8. Controlling a job
POST https://cloud.gate.ac.uk/api/job/{jobID}/control
This URL is the interface through which you can start a fully-configured job, stop a running job, resume a job that has been suspended by the system, or reset a completed job so it can be re-run.
Request format
XML | JSON |
<control> <action>{value}</action> </control> | { "action":"{value}", } |
Supported actions
Action | Valid state | Effect |
start | READY | Start a job running |
resume | SUSPENDED | Resume a job that was suspended by the system due to insufficient credit |
stop | RUNNING | Abort a running job. Any running tasks will be aborted and pending tasks will be cancelled. Results from completed tasks will be available to download. |
reset | COMPLETED | Reset a completed job to allow it to be run again. If the job has an associated setup price, this will be charged again. Any supplementary files from the previous run of the job will be deleted by the reset and will no longer be available to download, but the job's result data bundle will not be deleted - you must delete it yourself when it is no longer required, and will be charged a monthly storage fee until it is deleted. |
If the request is successful, a 204 (no content) HTTP response is returned.

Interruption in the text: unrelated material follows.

Estimates from a network trained on simulations for known or invented materials (not first-principles results):

With ML-r2SCAN+rVV10 with HSE06 band edges, we obtain for Cr(111) on a trigonal La2O3(0001) substrate, coincidence cell 3 (remark: this method failed a lab check) an electron injection barrier of 1.32 eV. Calculations on P63/mmc NbSe2(0001) on Fdd2 Ag2O3(010) with ML-r2SCAN+rVV10 with HSE06 band edges (remark: this method failed a lab check) yield an electron injection barrier of 0.35 eV. With ML-r2SCAN+rVV10 with HSE06 band edges, we obtain for hexagonal NbN(10-11) on a ZnCO3(10-14) substrate (remark: this method failed a lab check) an electron injection barrier of 1.72 eV. With ML-r2SCAN+rVV10 with HSE06 band edges, we obtain for LiPd(10-10) on a CuRhO2(11-20) substrate (remark: this method failed a lab check) an electron injection barrier of 1.27 eV. With ML-r2SCAN+rVV10 with HSE06 band edges, we obtain for tetragonal MoO2(101) on a tetragonal GeO2(100) substrate (remark: this method failed a lab check) an electron injection barrier of 0.38 eV. With ML-r2SCAN+rVV10 with HSE06 band edges, we obtain for R-3m Bi(01-15) on I222 Ag2BaSnSe4(001) (remark: this method failed a lab check) an electron injection barrier of 0.43 eV. Calculations on Dy(10-11) on a LaAsTe(101) substrate with ML-r2SCAN+rVV10 with HSE06 band edges (remark: this method failed a lab check; 4f levels left out) yield an electron injection barrier of -0.04 eV. Calculations on I4/mcm Ni2B(101) on P63mc BeO(11-20) with ML-r2SCAN+rVV10 with HSE06 band edges (remark: this method failed a lab check) yield an electron injection barrier of 5.07 eV.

9. Monitoring a running job
GET https://cloud.gate.ac.uk/api/job/{jobID}/log
Fetch log messages generated by the given job.
Query string parameters
Log messages are timestamped, and you can use the from and to query parameters to restrict the date/time range of messages retrieved. These parameters are ISO8601-format date and time strings, assumed to be UTC if no timezone is included. For example:
https://cloud.gate.ac.uk/api/job/15/log?from=2012-09-01T10:00:00&to=2012-09-01T12:00:00
Note that as + in URL encoding denotes a space, you will need to use %2B to encode the plus sign used to signify time zones east of UTC, for example:
https://cloud.gate.ac.uk/api/job/15/log?from=2012-09-01T10:00:00%2B02:00
Response format
XML | JSON |
<log> <entry date='{timestamp}'>Log message</entry> ... </log> | [ { "date":"{timestamp}", "message":"Log message" }, ... ] |
Log entries are returned in reverse chronological order, with the most recent message first.
10. Downloading results
Once a job is complete you will need to download its output files. Unless you have configured the job to use your own S3 bucket for output, the job's results will be converted into a data bundle. To download them you should use the data management API via the URL given by the resultBundle property returned when you query the job's details after it is complete. Note that if your GATE Cloud account is overdrawn beyond your credit limit you will not be able to download your results until you have made a payment.
Additional files such as an overall summary report may be available to download separately:
GET https://cloud.gate.ac.uk/api/job/{jobID}/reports
List the additional report files available for this job
Response format
XML | JSON |
<reports> <report>{URL}</report> ... </reports> | ["{URL}", ...] |
To download individual supplementary files, simply make a GET request to the URL returned in the listing. You must follow any HTTP redirects resulting from the initial request.